Kantor examines the ways in which first Russian and then Soviet leaders
used various ideological claims to cover their pursuit of power and
even personal gain. And he argues that “the secret of totalitarianism is
the use of ideas for the achievement of [the Bolsheviks’] completely
practical, non-ideological and criminally punishable goals.”
Indeed, he continues, “totalitarianism, by covering itself with
ideas, conceals its criminal essence. More than that, it acquires what appear
to be entirely legal aspects and thus social-political legitimacy.”
But if one examines what the totalitarians do as opposed to what they
say they were doing, this criminal dimension becomes obvious.
The Red Terror of the early Bolsheviks, documented in such detail by
historial S.P. Mel’gunov, reflected not the supposedly glorious
ideological gains that the Communists proclaimed but rather the
immediate “material interests” of the Chekists and the Party
leadership as well.
Mel’gunov documents the fact that the Bolsheviks, well in advance of
the Nazis “pulled out the gold fillings” of their victims and stole
the property of their opponents to support what was often an extremely
lavish lifestyle, one that allowed them to live very differently from
the rest of the population and thus become “a state within a
state.”
As long as their ideological cover was in place, Kantor continues, the
Bolsheviks had little to fear. Indeed, as the historical record shows,
they did not fear “ideological” opponents who challenged them in
the realm of ideas but rather those who were capable of “independent”
thought, of comparing what the Bolsheviks said with what they did.
When the Communist ideology began to collapse, Mikhail Gorbachev and
his allies tried to introduce “an imitation of freedom” as a new
ideological cover. But they failed, not only because this step ignored
the power of national liberation movements but also because it opened
the door to a further examination of what Bolshevism in fact was.
And consequently, the Soviet system and the state within which it had
been contained collapsed, Kantor continues.
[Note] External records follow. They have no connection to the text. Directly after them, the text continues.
Simulation summary

## amorphous Ta₂O₅ surface with 4.7 OH groups per nm² after bis(ethylcyclopentadienyl)ruthenium reacts with O-H* to form O-Ru(EtCp)* and release ethylcyclopentadiene, reaction Ru(EtCp)* + H2 → RuH* + EtCpH, simulation cell cross-section 1.27 nm²
HSE06-D3(BJ)//r²SCAN+rVV10 results
remark: not checked against measurements; a structure isn't fully relaxed; one patch of a glass that a learned potential made; other bonds change too; the slab has a lower form
ΔE, separated reactants → separated products: 4.13 eV
product desorption energy: 3.92 eV

## Al₂O₃, O recoil, corundum-type, single 42.8 eV recoil event in a cell of 190 atoms at 0 K, primary knock-on atom bonded to 4 Al, launched ~3° off [112̄0] and 24° off the vector to a bonded neighbour, aimed to miss the O atom 4.8 Å ahead by 0.2 Å
RPBE on r²SCAN geometries results
remark: not checked against measurements
maximum potential energy along the trajectory relative to the perfect crystal: 29.71 eV

## Pd on free-standing pristine 1L h-BN under +6% biaxial strain (tensile)
RPBE on r²SCAN+rVV10 geometries results
remark: the same calculation in r2SCAN+rVV10 missed its lab check
−ΔE_ads at the most stable site, relative to the free atom: 0.79 eV
energy at the top of the pass-through barrier, relative to the atom far from the sheet: 4.09 eV

## amorphous mixed oxide of indium, gallium and zinc in the atomic proportions 4:1:1, O atom (bonded to 2 In and 1 Ga; to 3 In and 1 Ga without the defect; 3.63 Å from the defect) at an O vacancy holding two H (charge 0; as two H on metals; the missing O was bonded to 3 In and 1 Ga; nearest metals In at 2.2 Å, In at 2.2 Å, In at 2.2 Å, Ga at 2.3 Å and In at 3.1 Å)
r2SCAN results
remark: such values missed their lab check; a learned potential made the glass
¹⁷O quadrupole coupling constant (C_Q): 2.90 MHz
η_Q: 0.59

## step in which adsorbed IrF₂ and adsorbed H react to give adsorbed IrF and adsorbed HF on Ir(211)
optB88-vdW//rev-vdW-DF2 results
remark: the same calculation in rev-vdW-DF2 missed its lab check
activation barrier from reactants adsorbed at infinite separation: 0.66 eV

## reaction NiCp2* + H* → Ni(Cp)* + CpH* on Ni-terminated δ-Ni2Si(100) (axes b < a < c)
r²SCAN+rVV10//rev-vdW-DF2 results
remark: the same calculation in rev-vdW-DF2 missed its lab check; the path may rise further; only an estimate, as no saddle converged
activation barrier from reactants adsorbed at infinite separation: 1.03 eV

## C54-TiSi₂, Rh replacing Ti
r2SCAN results
remark: not checked against measurements
lowest principal elastic dipole moment (positive sign: defect expands the lattice): -6.0 eV
median of the three elastic dipole tensor eigenvalues (positive when the crystal tends to expand): -4.1 eV
maximum eigenvalue of the elastic dipole tensor P_ij (positive = expansive): -1.9 eV

## InGaZnO₄ in the amorphous phase, O atom (bonded to 1 In and 3 Zn at 1.97 to 2.13 Å), quenched structure 5, no defects
HSE06 on r²SCAN geometries results
remark: such values missed their lab check; a learned potential made the glass
¹⁷O quadrupole coupling constant (C_Q): 1.00 MHz

## W(110) (clean surface), ordered monolayer of the thiol C12H26S (R-SH → RS* + ½ H2, R = dodecyl)
BEEF-vdW on rev-vdW-DF2 geometries results
remark: this kind of calculation missed its lab check
SAM packing density with the lowest energy per adsorbate (3.54 vs 4.04 vs 4.72): 3.54 molecules/nm²

## clean (110)-oriented RuAl surface, O atom (in Cl2MoO2; bonded to Mo, and to Al and 2 Ru of the surface) of reacted MoO2Cl2 (split into Cl2MoO (on Al and Ru) and O (on Al and Ru)), adsorption density 1.00 nm⁻²
r²SCAN ΔSCF on r²SCAN+rVV10 geometries results
remark: not checked against measurements; other products may be lower
chemical shift of the oxygen 1s binding energy relative to oxygen bonded to molybdenum in MoO₂Cl₂ vapour, corrected by adding the work function of the adsorbate-free surface: -3.57 eV
O 1s XPS shift due to initial-state effects, relative to Mo-bound O in MoO₂Cl₂ vapor, after adding the work function of the surface without adsorbate: -0.85 eV
electronic relaxation part of the work-function-corrected oxygen 1s XPS shift vs. O attached to Mo in MoO₂Cl₂ vapour (Φ of the adsorbate-free surface added): -2.72 eV

## interstitial H atom close to the interface of HfO₂/SiO₂ with Si₀.₇₅Ge₀.₂₅(001) pseudomorphically strained to Si, 0.6 Å into the amorphous SiO2 from interface 4, the lower (001) face of Si0.75Ge0.25 against SiO2, bonded to 2 Si at charge +1, bonded to 1 Si at charge -1
TASK results
remark: one site in one model; a metastable level in HSE06; its depth differs with its charge; the same calculation in HSE06 missed its lab check
trap energy E_T − E_V for the +1/-1 transition, with respect to the Si₀.₇₅Ge₀.₂₅ valence band: 0.15 eV

## fcc Cu, C interstitial, lowest-energy structure on the migration pathway
RPBE results
remark: the same calculation in PBEsol missed its lab check
defect relaxation volume: 9.6 Å³

## monoclinic HfO2 in P21/c, S on O's site next to a vacancy of O, charge +2, on the O site with 3 Hf at 2.04 to 2.14 Å, atom: Hf with 5 O at 2.02 to 2.17 Å and 1 S at 2.43 Å, 2.3 Å from the defect
PBEsol ΔSCF on r²SCAN geometries results
remark: such values missed their lab check, which had only other elements; the frozen core may make Hf's shifts 10 to 20% too large
Hf 4f core-level shift (CLS) referenced to the ideal bulk crystal: 0.38 eV

## gas-phase DEA reaction InBr₃ + e⁻ → InBr₂⁻ + Br
CCSD(T)//ωB97X-D3(BJ) results
remark: not checked against measurements
thermochemical threshold at 0 K: -0.22 eV

## gas-phase reaction Rh(acac)3 → Rh(acac)2 + acac, acac: acetylacetonate
PBE0-D3(BJ) results
remark: not checked against measurements
reaction enthalpy at 298 K: 276.3 kJ mol⁻¹
reaction entropy at 298 K and 1 bar: 236 J/(mol K)

## gas-phase dissociative ionization e⁻ + HfMeCl → HfCl⁺ + CH3 + 2 e⁻
ωB97M-V//ωB97X-D3(BJ) results
remark: not checked against measurements; spin-contaminated
thermochemical threshold at 0 K: 10.06 eV

## aqueous [VO(O2)(OH)2]⁻, roughly square pyramidal, singlet, ligand bound by 2 O; ligand, in any protonation state: peroxide
ωB97M-V/SMD//B3LYP-D4 with no outer waters results
lowest Wiberg bond order from V to the ligand's O: 0.69
highest Wiberg bond order from V to the ligand's O: 0.70
V–O(oxo) Wiberg bond order: 1.87
bond order between vanadium and coordinated OH⁻ from Wiberg analysis: 0.80

## CH₃CHCHCCH/Mo(321)
rev-vdW-DF2 results
adsorption-induced change in zero-point energy: -0.03 eV
net charge of the adsorbed species by Bader analysis: -1.65 e
change in work function due to adsorption of one adsorbate per 1.11 nm²: -0.48 eV
highest harmonic wavenumber of the adsorbate: 3010 cm^-1

## step c-[CCCHCHCHCH](ad) → c-[CCCCHCHCH](ad) + H(ad) on the Si-terminated (112) facet of tetragonal-phase WSi₂
harmonic transition-state theory on optB88-vdW//rev-vdW-DF2 results
remark: the same calculation in rev-vdW-DF2 missed its lab check on barriers; a much lower path may exist
lg(k_fwd/s⁻¹) at 200 °C: -2.1
lg(k_fwd/s⁻¹) at 300 °C: 0.4
lg(k_fwd/s⁻¹) at 400 °C: 2.2
log10 of the reverse rate constant in s⁻¹ at 300 °C, per site at unit coverages: -2.6

## Al₃Ni in Pnma, anti-site disordering, long-range atomic order 0.75, ordered limit 1, random limit 0
PBEsol results
root mean square deviation (RMSD) of atomic positions from the lattice sites: 0.30 angstrom
largest principal strain against the perfect crystal at equal volume (in any cell, uncertain by up to 2 points): 1.4 %

## pair of neutral Cr and Cu atoms in vacuum, lowest-lying state found, measured from the free-atom dissociation limit
scalar-relativistic CCSD(T) results
remark: not checked against measurements
E_int at R = 0.6 Å: 595.8 eV
E_int at R = 0.7 Å: 333.8 eV
E_int at R = 0.8 Å: 198.6 eV
E_int at R = 0.9 Å: 121.9 eV
E_int at R = 1.2 Å: 29.67 eV
E_int at R = 1.3 Å: 18.58 eV

## organosilicate glass (SiCOH) with CH3/Si = 1/3 (Si₃₀C₁₀O₅₅H₃₀ model), reaction Si-O + H2O → Si-OH + H-O of one molecule with one Si-O bond, a single 1.64 Å bond, picked for its low TS energy, between the attacked Si (bound to 3 O, 1 C) and the leaving O (bound to 2 Si, bond angle 124°)
r²SCAN on r²SCAN+rVV10 geometries results
remark: barely checked against measurements; the glass is a bond-switching model; probably about 0.2 eV too low, to judge by coupled cluster on molecules
E_TS (vs. free gas + empty glass): 0.75 eV
energy barrier relative to the most stable pre-reaction complex at the bond: 1.10 eV

## excess K atom dissolved in OSG (SiCOH) with 1 methyl : 3 Si, Fermi level at the middle of the band gap
PBEsol on r²SCAN geometries results
remark: not checked against measurements; the glass is a bond-switching model
equilibrium charge state: 1 e

## the reaction RhCl(CO)2* → Rh(CO)2* + Cl* on Rh(111) precovered with 4.0 NH per nm², 1.01 nm² cell
harmonic transition-state theory on rev-vdW-DF2 results
remark: this method missed its lab check on clean surfaces' barriers; may be too fast, as any rise to the separated fragments isn't counted
lg(k_fwd/s⁻¹) at 200 °C: 7.2
lg(k_fwd/s⁻¹) at 300 °C: 8.3
lg(k_fwd/s⁻¹) at 400 °C: 9.1
decadic logarithm of the reactive sticking coefficient at 300 °C in the absence of blocking by the layer: 0.0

And given rising
educational levels, the post-Soviet state faced a far more difficult challenge in
re-ideologizing the political system and thus maintaining the
relationship between state, ideas and force that had existed.
But those who had grown up in the Soviet system continued in many
cases, Kantor insists, to engage in criminal activities and even to be
supported in this by parts of the electorate which could not imagine
living in country whose system was not justified by ideology or some
kind of national idea.
One consequence of this development was that many Russians have come to
blame attempts to establish democracy and free market capitalism for
the rise in crime and violence when in fact it is simply the case that
these have been “privatized” and “de-ideologized” – that is
deprived of the cover under which they had functioned in the past.
And another consequence is that ever more Russians now view such crimes
and those who engage in them as fundamentally “illegitimate.” While
that has led some to back a partial return to the past, a mood that
President Vladimir Putin has exploited to the full, it has led others
to conclude that such criminal use of force is simply wrong.
In the short term, those who seek a little temporary safety by a kind
of return to the past may gain the upper hand, Kantor suggests, but in the
longer haul, the shifts in public attitudes about force without an
ideological cover may open the way for Russia to escape the syndrome it
has been caught in for much of the last millenium.